The latter’s been driven home by multiple IFPI reports, Spotify’s quarterly user-geography breakdowns, and, more generally, the major labels’ massive investments in China and Hong Kong, Brazil, and several MENA nations.

At the intersection of the points – reduced revenue improvements in leading markets and double-digit annual growth in quick-rising industries – Goldman’s banking on continued contributions from emerging spaces.

Per the latest Music in the Air analysis, this refers specifically to developing markets’ making “up 70% of new streaming music subscribers by 2030.” Behind the percentage, the resource foresees 48% paid-streaming penetration in established markets by 2030 – UMG has emphasized that it’s also looking for bolstered streaming results in the countries – and 13% in emerging markets.

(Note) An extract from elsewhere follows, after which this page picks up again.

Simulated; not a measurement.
{"what": "The passage of one Ta atom through monolayer 1H-MoS₂ with a 21.8° tilt boundary of pentagons and heptagons, with S–S bonds.", "series": ["Metals through monolayer 1H-MoS₂ with a 21.8° tilt boundary of pentagons and heptagons, with S–S bonds (the metal changes)", "Ta through openings in monolayer 1H-MoS₂ (the opening changes)"], "method": "Plane-wave PAW DFT in our DFT code, with a smooth cutoff about 450 eV, Gaussian smearing of 0.01 eV, a dipole correction and a search for lower electronic states at each minimum and top. Structures, and every value that names no other method, are from r²SCAN+rVV10 on Γ alone, at its own lattice constant. The values of HSE06+rVV10, rev-vdW-DF2, RPBE are single points at those structures, and not their own minima or saddles. HSE06's rVV10 has our DFT code's own fitted damping. RPBE has no dispersion. Each value under energies includes the change that r²SCAN+rVV10 gave on a Γ-centred 3×3 k-mesh. The periodic cell is neutral, with one guest, and the sheet free-standing, with no substrate, metal film or field. Energies are static, with no zero-point or thermal terms, and with collinear spin and no spin–orbit coupling.", "search": "The learned potential PET-MAD-S 1.6 proposed the structures: it dropped the atom on up to ten spots of each face (or of one, where they're alike) and put it at 16 random places in the sheet, all within 2.6 Å of the defect's middle. The minima and tops given here were then relaxed in r²SCAN+rVV10, with every atom free and the cell fixed, the tops by a climbing elastic band. The atom was also dropped into the widest channel in r²SCAN+rVV10 itself. The path is the lowest over all those hops, which may be joined through copies by symmetry. Hops that looked far lower than the highest weren't climbed. No path was tried on which the atom stays behind in place of one of the sheet's, so a lower route may exist.", "lab_check": "The barriers are unchecked, as we found no measured one for a metal's passage through a known opening. Against related measurements, mostly on supported sheets or bulk crystals, r²SCAN+rVV10 missed two of our marks. Taking a top under the free atom's energy plus 0.3 eV as passable, it gave 4 of 5 reported outcomes (3 of them inferred with DFT's help), but not the only one that was blocked, Au at bilayer silica. For K on graphene it gave a binding 46% (0.46 eV) stronger, and a height just over 7% lower, than those on graphite, against marks of 25% and 7%. It met our marks on 6 bond lengths in graphene's holes (1.2% off on average; 4 are EXAFS fits of N-doped carbon powders) and on adatoms' sites and magnetism (5 of 6 right, but not Co's site).", "known_errors": "The search can miss a lower path or minimum. A second one, with other random starts and twice the effort, moved 5 of 58 random cases' barriers by over 0.1 eV: one down by 0.4 eV (53%), and four up by 8 to 14%. Another learned potential led DFT to a barrier over 0.1 eV lower in 2 of 27 (by 4 to 5%), and to such a deeper minimum in 1 of 28 (by 7% of its binding). Cells about twice as large moved 10 barriers by 0.05 eV on average (1.5% of their mean, but 45% of the smallest), and their binding energies by up to 7%, though the cases that depend most on the k-mesh weren't among them. In 4 cases VASP, on the same structures, differed by up to 0.02 eV in the barrier (at most 8%) and up to 0.13 eV in the binding energy (29% of that one).", "definitions": "A minimum counts if the guest has pulled none of the sheet's atoms from its place and lies within 3.4 Å of the defect's axis, or else only where no other was found. A landing is the lowest such one that an atom dropped from that side relaxed into, which can lie within the sheet, or at which the proposed paths stopped at over 2.1 Å from the middle on that side, if the way from there has the same top. A barrier is the path's top over that landing, so it leaves out the energy to get away again afterwards. The binding energy is the free atom's and the empty sheet's, less that of the deepest minimum that counts, which needn't lie on the path. A height is over the sheet's middle plane, as that lies about the atom. The solid metal is bcc Ta.", "empty_sheet": {"cell": "Mo40S80", "unstrained_lattice_constant_A": 3.172, "faces_are_alike": true, "widest_straight_channel_radius_to_the_nuclei_A": 2.02, "cell_moment_muB": {"r²SCAN+rVV10": 0.0, "HSE06+rVV10": 0.0, "rev-vdW-DF2": 0.0, "RPBE": 0.0}, "highest_filled_and_lowest_empty_level_from_the_upper_vacuum_eV": {"r²SCAN+rVV10": [-5.43, -5.31], "HSE06+rVV10": [-5.77, -5.17]}, "about": "The cell holds two opposed boundaries, 10.5 Å apart, and its sides were relaxed before the guest came. The second has the other element's like bonds, and the levels can be its."}, "free_atom_moment_muB": {"r²SCAN+rVV10": 3.0, "HSE06+rVV10": 3.0, "rev-vdW-DF2": 3.0, "RPBE": 3.0}, "outcome": "From above the atom relaxes as far as it does from below, so no barrier was found on the way in. What holds it back is the depth of its minimum. Another drop stopped further out, at a height of 2.8 Å and 5.6 eV higher in r²SCAN+rVV10, and the hop in from there wasn't climbed. In r²SCAN+rVV10 the opening holds the atom 6.8 eV more tightly than the perfect sheet does, so getting away costs more than passing.", "energies": {"barrier_from_above_eV": {"r²SCAN+rVV10": 0.0}, "binding_energy_eV": {"r²SCAN+rVV10": 9.96, "HSE06+rVV10": 10.6, "rev-vdW-DF2": 9.74, "RPBE": 8.52}, "deepest_minimum_over_the_solid_metal_eV": {"r²SCAN+rVV10": -1.65}, "deepest_minimum_over_an_adatom_on_the_perfect_sheet_eV": {"r²SCAN+rVV10": -6.84, "HSE06+rVV10": -7.67, "rev-vdW-DF2": -6.57, "RPBE": -6.21}}, "agreement": {"binding_energy": "The 4 functionals span 2.08 eV (21% of r²SCAN+rVV10's value), and agree on the sign."}, "landing_from_above": {"height_A": -0.0, "nearest_neighbours_A": {"S": [2.45, 2.45, 2.45, 2.45, 2.89, 2.89, 2.89, 2.89], "Mo": [2.68, 2.7, 2.7, 3.38]}, "guest_hirshfeld_moment_muB": 0.0, "guest_bader_charge_e": 1.66, "sheet_bonds_opened": ["S–S from 2.07 to 2.80 Å", "S–S from 2.07 to 2.80 Å"], "largest_move_of_a_sheet_atom_A": 0.48, "cell_moment_muB": {"r²SCAN+rVV10": 1.0, "HSE06+rVV10": 1.0, "rev-vdW-DF2": 1.0, "RPBE": 1.0}, "highest_filled_and_lowest_empty_level_from_the_upper_vacuum_eV": {"r²SCAN+rVV10": [-5.51, -5.44], "HSE06+rVV10": [-5.82, -5.41]}}, "deepest_minimum": {"height_A": -0.0, "nearest_neighbours_A": {"S": [2.37, 2.37, 2.42, 2.42, 2.7, 2.71], "Mo": [2.58, 2.85, 2.9, 3.16, 3.18]}, "guest_hirshfeld_moment_muB": 0.0, "guest_bader_charge_e": 1.66, "sheet_bonds_opened": ["S–S from 2.07 to 2.93 Å", "S–S from 2.07 to 2.93 Å"], "largest_move_of_a_sheet_atom_A": 0.62, "cell_moment_muB": {"r²SCAN+rVV10": 1.0, "HSE06+rVV10": 1.0, "rev-vdW-DF2": 1.0, "RPBE": 1.0}, "highest_filled_and_lowest_empty_level_from_the_upper_vacuum_eV": {"r²SCAN+rVV10": [-5.64, -5.52], "HSE06+rVV10": [-6.0, -5.45]}}, "structures": {"about": "Cartesian positions in Å, from r²SCAN+rVV10, of the guest and of 24 of the sheet's atoms about its way.", "cell": [[16.932, 0.0, 0.0], [0.0, 20.971, 0.0], [0.0, 0.0, 17.0]], "empty": ["Mo -0.55 2.23 0.00", "S -1.19 3.98 1.54", "S -1.19 3.98 -1.54", "S -1.87 1.04 1.67", "S -1.87 1.04 -1.67", "S 1.22 1.80 1.53", "S 1.22 1.80 -1.53", "Mo 2.41 3.28 0.00", "Mo -0.55 -2.23 0.00", "S 1.22 -1.80 1.53", "S 1.22 -1.80 -1.53", "S -1.87 -1.04 1.67", "S -1.87 -1.04 -1.67", "S -1.19 -3.98 1.54", "S -1.19 -3.98 -1.54", "S -4.79 0.00 1.56", "S -4.79 0.00 -1.56", "Mo 2.41 -3.28 0.00", "S -4.27 3.06 1.59", "Mo -3.67 1.41 0.00", "Mo 1.90 0.00 0.00", "S 3.68 0.00 1.56", "S 3.68 0.00 -1.56", "Mo -3.67 -1.41 0.00"], "landing_from_above": ["Ta -0.57 0.00 0.00", "Mo -0.66 2.70 0.00", "S -1.23 4.35 1.59", "S -1.23 4.35 -1.59", "S -1.78 1.40 1.60", "S -1.78 1.40 -1.60", "S 1.15 1.80 1.47", "S 1.15 1.80 -1.47", "Mo 2.40 3.31 0.00", "Mo -0.66 -2.70 0.00", "S 1.15 -1.80 1.47", "S 1.15 -1.80 -1.47", "S -1.78 -1.40 1.60", "S -1.78 -1.40 -1.60", "S -1.23 -4.35 1.59", "S -1.23 -4.35 -1.59", "S -4.64 0.00 1.56", "S -4.64 0.00 -1.55", "Mo 2.40 -3.31 0.00", "S -4.27 3.13 1.58", "Mo -3.60 1.49 0.00", "Mo 2.11 0.00 0.00", "S 3.76 0.00 1.64", "S 3.76 0.00 -1.64", "Mo -3.60 -1.49 0.00"], "deepest_minimum": ["Ta -0.79 0.25 0.00", "Mo -0.69 2.83 0.00", "S -1.30 4.44 1.60", "S -1.30 4.44 -1.60", "S -1.90 1.57 1.63", "S -1.90 1.57 -1.63", "S 1.03 1.63 1.45", "S 1.03 1.63 -1.45", "Mo 2.30 3.24 0.00", "Mo -0.45 -2.63 0.00", "S 1.34 -2.01 1.52", "S 1.34 -2.01 -1.52", "S -1.64 -1.34 1.60", "S -1.64 -1.34 -1.60", "S -1.13 -4.28 1.57", "S -1.13 -4.28 -1.57", "S -4.57 0.01 1.56", "S -4.57 0.01 -1.56", "Mo 2.53 -3.43 0.00", "S -4.37 3.19 1.58", "Mo -3.66 1.57 0.00", "Mo 2.02 -0.21 0.00", "S 3.73 -0.09 1.60", "S 3.73 -0.09 -1.60", "Mo -3.47 -1.46 0.00"]}, "run_times": ["relaxation with r²SCAN+rVV10 in our DFT code (3 atoms): 6 s on 8 vCPUs (AMD EPYC).", "starting structures, relaxed by the learned potential PET-MAD-S 1.6 (120 atoms): 83 s on 4 vCPUs (AMD EPYC).", "relaxation with r²SCAN+rVV10 in our DFT code (120 atoms): 51 s on 16 vCPUs (AMD EPYC).", "r²SCAN+rVV10 relaxations in our DFT code, with searches for lower electronic states, 6 runs (120 to 121 atoms): 254 to 2,583 s each on 16 vCPUs (AMD EPYC, Intel Xeon).", "a search for resting places and paths, by the learned potential PET-MAD-S 1.6 (121 atoms): 379 s on 8 vCPUs (AMD EPYC).", "single points in our DFT code, with searches for lower electronic states, by r²SCAN+rVV10, rev-vdW-DF2, RPBE, 4 runs (1 to 121 atoms): 84 to 2,192 s each on 16 vCPUs (AMD EPYC, Intel Xeon).", "HSE06+rVV10 single point in our DFT code, started from r²SCAN+rVV10's, with searches for lower electronic states, 4 runs (1 to 121 atoms): 16 to 178 s each on one H200.", "r²SCAN+rVV10 relaxation of the solid metal in our DFT code (1 atoms): 20 s on 8 vCPUs (AMD EPYC)."]}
0.1667, 0.1667, 0.2462], ["N", 0.3333, 0.5, 0.2462], ["N", 0.5, 0.8333, 0.2462], ["N", 0.5, 0.3333, 0.2462], ["N", 0.6667, 0.6667, 0.2462], ["N", 0.8333, 1.0, 0.2462], ["N", 0.6667, 0.1667, 0.2462], ["N", 0.8333, 0.5, 0.2462], ["N", 0.0, 0.8333, 0.2462], ["N", 1.0, 0.3333, 0.2462], ["H", 0.3333, 1.0, 0.269], ["H", 0.1667, 0.1667, 0.269], ["H", 0.3333, 0.5, 0.269], ["H", 0.5, 0.8333, 0.269], ["H", 0.6667, 0.6667, 0.269], ["H", 0.6667, 0.1667, 0.269], ["H", 0.8333, 0.5, 0.269], ["H", 0.0, 0.8333, 0.269], ["H", 1.0, 0.3333, 0.269], ["O", 0.0097, 0.0315, 0.6682], ["O", 0.5149, 0.0071, 0.6646], ["O", 0.9327, 0.7604, 0.8272], ["Hf", 0.461, 0.297, 0.8041], ["O", 0.6956, 0.8124, 0.8359], ["Sc", 0.8148, 0.7655, 0.8664], ["O", 0.9913, 0.9657, 0.9582], ["O", 0.8213, 0.1651, 0.9588], ["Hf", 0.6471, 0.1688, 0.8568], ["O", 0.8644, 0.0778, 0.796], ["O", 0.8536, 0.428, 0.919], ["O", 0.6671, 0.6904, 0.9033], ["Hf", 0.8269, 0.8196, 0.9341], ["O", 0.6428, 0.1286, 0.9038], ["Hf", 0.0034, 0.1665, 0.6945], ["O", 0.3468, 0.5125, 0.7161], ["Hf", 0.9255, 0.2603, 0.8204], ["O", 0.2926, 0.1585, 0.9575], ["Hf", 0.9794, 0.1282, 0.882], ["O", 0.4785, 0.3332, 0.9147], ["Sc", 0.1657, 0.7918, 0.8689], ["N", 0.4734, 0.5103, 0.7762], ["O", 0.9647, 0.7997, 0.9057], ["O", 0.5759, 0.3666, 0.7305], ["O", 0.3491, 0.1297, 0.7169], ["O", 0.1443, 0.3337, 0.9584], ["O", 0.9633, 0.9869, 0.8526], ["Hf", 0.2852, 0.4336, 0.8193], ["O", 0.8293, 0.1451, 0.8572], ["O", 0.4902, 0.9719, 0.9571], ["O", 0.371, 0.4926, 0.9025], ["O", 0.7108, 0.5716, 0.8537], ["O", 0.3544, 0.6561, 0.6666], ["Sc", 0.8339, 0.5293, 0.8275], ["Hf", 0.5198, 0.1655, 0.7425], ["Hf", 0.655, 0.5479, 0.758], ["O", 0.2874, 0.7035, 0.8656], ["O", 0.1781, 0.6525, 0.7231], ["O", 0.6283, 0.3285, 0.8746], ["Hf", 0.9733, 0.344, 0.9417], ["O", 0.2002, 0.4909, 0.7751], ["Sc", 0.5256, 0.6593, 0.6921], ["O", 0.5024, 0.1681, 0.8275], ["O", 0.0152, 0.5167, 0.9641], ["O", 0.458, 0.9784, 0.7197], ["Hf", 0.0928, 0.8015, 0.7961], ["Hf", 0.0168, 0.7097, 0.6976], ["O", 0.1535, 0.1539, 0.9065], ["Hf", 0.4952, 0.7892, 0.8615], ["Sc", 0.662, 0.9989, 0.9322], ["Sc", 0.1923, 0.5152, 0.6897], ["O", 0.6651, 0.8241, 0.9577], ["N", 0.1073, 0.363, 0.8423], ["Hf", 0.1878, 0.0491, 0.7476], ["Hf", 0.7928, 0.1306, 0.758], ["O", 0.8968, 0.5215, 0.7235], ["N", 0.381, 0.1273, 0.7757], ["Hf", 0.8808, 0.9093, 0.8088], ["Sc", 0.4894, 0.6467, 0.9318], ["O", 0.4618, 0.8151, 0.7834], ["Hf", 0.0311, 0.5039, 0.7532], ["Sc", 0.3466, 0.0012, 0.6837], ["O", 0.4528, 0.4863, 0.9597], ["Sc", 0.1615, 0.9959, 0.9303], ["Sc", 0.832, 0.8412, 0.7312], ["Hf", 0.646, 0.9879, 0.6951], ["N", 0.7584, 0.7618, 0.7755], ["O", 0.03, 0.3258, 0.9017], ["O", 0.4023, 0.3664, 0.8413], ["O", 0.2353, 0.8776, 0.8279], ["O", 0.9837, 0.5954, 0.7874], ["O", 0.6392, 0.3021, 0.9625], ["O", 0.5439, 0.8087, 0.7209], ["O", 0.3735, 0.1751, 0.6628], ["O", 0.9159, 0.3188, 0.7756], ["Hf", 0.2815, 0.3965, 0.7524], ["O", 0.8332, 0.6662, 0.9588], ["O", 0.2566, 0.8574, 0.7692], ["O", 0.6576, 0.8452, 0.668], ["O", 0.6079, 0.088, 0.7746], ["O", 0.272, 0.9334, 0.9034], ["O", 0.009, 0.5934, 0.8569], ["O", 0.2561, 0.2769, 0.7913], ["O", 0.7983, 0.3291, 0.8302], ["O", 0.1515, 0.3348, 0.6682], ["O", 0.7142, 0.2021, 0.7231], ["O", 0.0629, 0.9643, 0.7857], ["Sc", 0.3742, 0.7917, 0.7427], ["O", 0.1793, 0.8294, 0.6682], ["Hf", 0.4293, 0.9776, 0.8034], ["Sc", 0.5061, 0.3415, 0.6869], ["N", 0.8347, 0.1765, 0.6716], ["O", 0.8327, 0.9899, 0.9096], ["O", 0.1674, 0.829, 0.9578], ["O", 0.142, 0.6508, 0.9118], ["N", 0.8306, 0.0289, 0.7241], ["Hf", 0.3199, 0.816, 0.9315], ["Hf", 0.3042, 0.325, 0.9311], ["Hf", 0.6429, 0.2992, 0.9196], ["O", 0.1505, 0.2004, 0.7325], ["O", 0.6814, 0.6517, 0.7183], ["O", 0.679, 0.3457, 0.6683], ["O", 0.8767, 0.6836, 0.6688], ["N", 0.0387, 0.8659, 0.7261], ["N", 0.5297, 0.9594, 0.8422], ["Hf", 0.8402, 0.3516, 0.692], ["O", 0.5104, 0.497, 0.6658], ["O", 0.4966, 0.8237, 0.9085], ["Sc", 0.5619, 0.7177, 0.7967], ["O", 0.0112, 0.5103, 0.6685], ["Sc", 0.115, 0.5099, 0.875], ["Sc", 0.5333, 0.4531, 0.8766], ["Sc", 0.9716, 0.6285, 0.9332], ["O", 0.3442, 0.6752, 0.9577], ["O", 0.017, 0.36, 0.7182], ["O", 0.6667, 0.432, 0.7933], ["O", 0.429, 0.6263, 0.8318]]}, "definitions": "The barrier for holes is the channel's valence edge less the insulator's, and that for electrons is the insulator's conduction edge less the channel's. By our own rule, the glass's valence edge passes over one filled level for every 20 anions, which in oxides usually puts it 0.2 to 0.7 eV under the highest, and with nitrogen can put it further. Its conduction edge passes over up to as many empty levels that are spread over fewer than ten atoms.", "run_times": ["r²SCAN and HSE06 on the channel's crystal (4 atoms): 11 s on 16 vCPUs (Intel Xeon).", "melt, quench and vibrations of the glass with PET-MAD, 6 runs (103 atoms): 2,194 to 2,253 s each on 4 vCPUs (AMD EPYC).", "r²SCAN relaxation of the glass in the DFT code, 6 runs (103 atoms): 205 to 877 s each on 16 vCPUs (AMD EPYC, Intel Xeon).", "levels of the glass in the DFT code, once with HSE06 and twice with dielectric-dependent PBE0, 6 runs (103 atoms): 494 to 737 s each on 16 vCPUs (AMD EPYC, Intel Xeon).", "melt and quench of the insulator on the channel with PET-MAD, 10 runs (285 atoms): 763 to 2,072 s each on 16 vCPUs (AMD EPYC, Intel Xeon).", "r²SCAN relaxation of the stack in the DFT code, 10 runs (375 atoms): 367 to 863 s each on 16 vCPUs (AMD EPYC, Intel Xeon)."]}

As things stand, monetization is less lucrative and relatively difficult in these emerging markets, referring both to smaller subscription costs and cheaper advertising rates. (To the growing dismay of the majors, ad-supported listening isn’t particularly lucrative even in the States.)

Following Goldman’s prediction (complete with the above graphic showing single-digit YoY subscriber growth in the U.S., Canada, South Korea, the U.K., and more) to its logical conclusion, however, substantial streaming-revenue expansions are said to be forthcoming on the emerging-markets side.

“Our analysts see an opportunity for pricing in emerging markets to improve as incomes rise,” the document spells out.

Time will tell whether that opportunity materializes – especially given, among other things, stiff competition from regional players as well as the historical difficulty associated with convincing fans to pay for music access.

In any event, Goldman has also reduced its expected streaming compound annual growth rate from 11% to 10% – or identical to Universal Music’s high-end anticipated subscription-revenue CAGR through the 2028 fiscal year.

Certain “lower assumptions for revenue from ads and emerging platforms” prompted Music in the Air’s streaming CAGR reduction, with growth still in the cards from superfan plans, further price increases, AI monetization, and “new payment models for artists,” according to the text.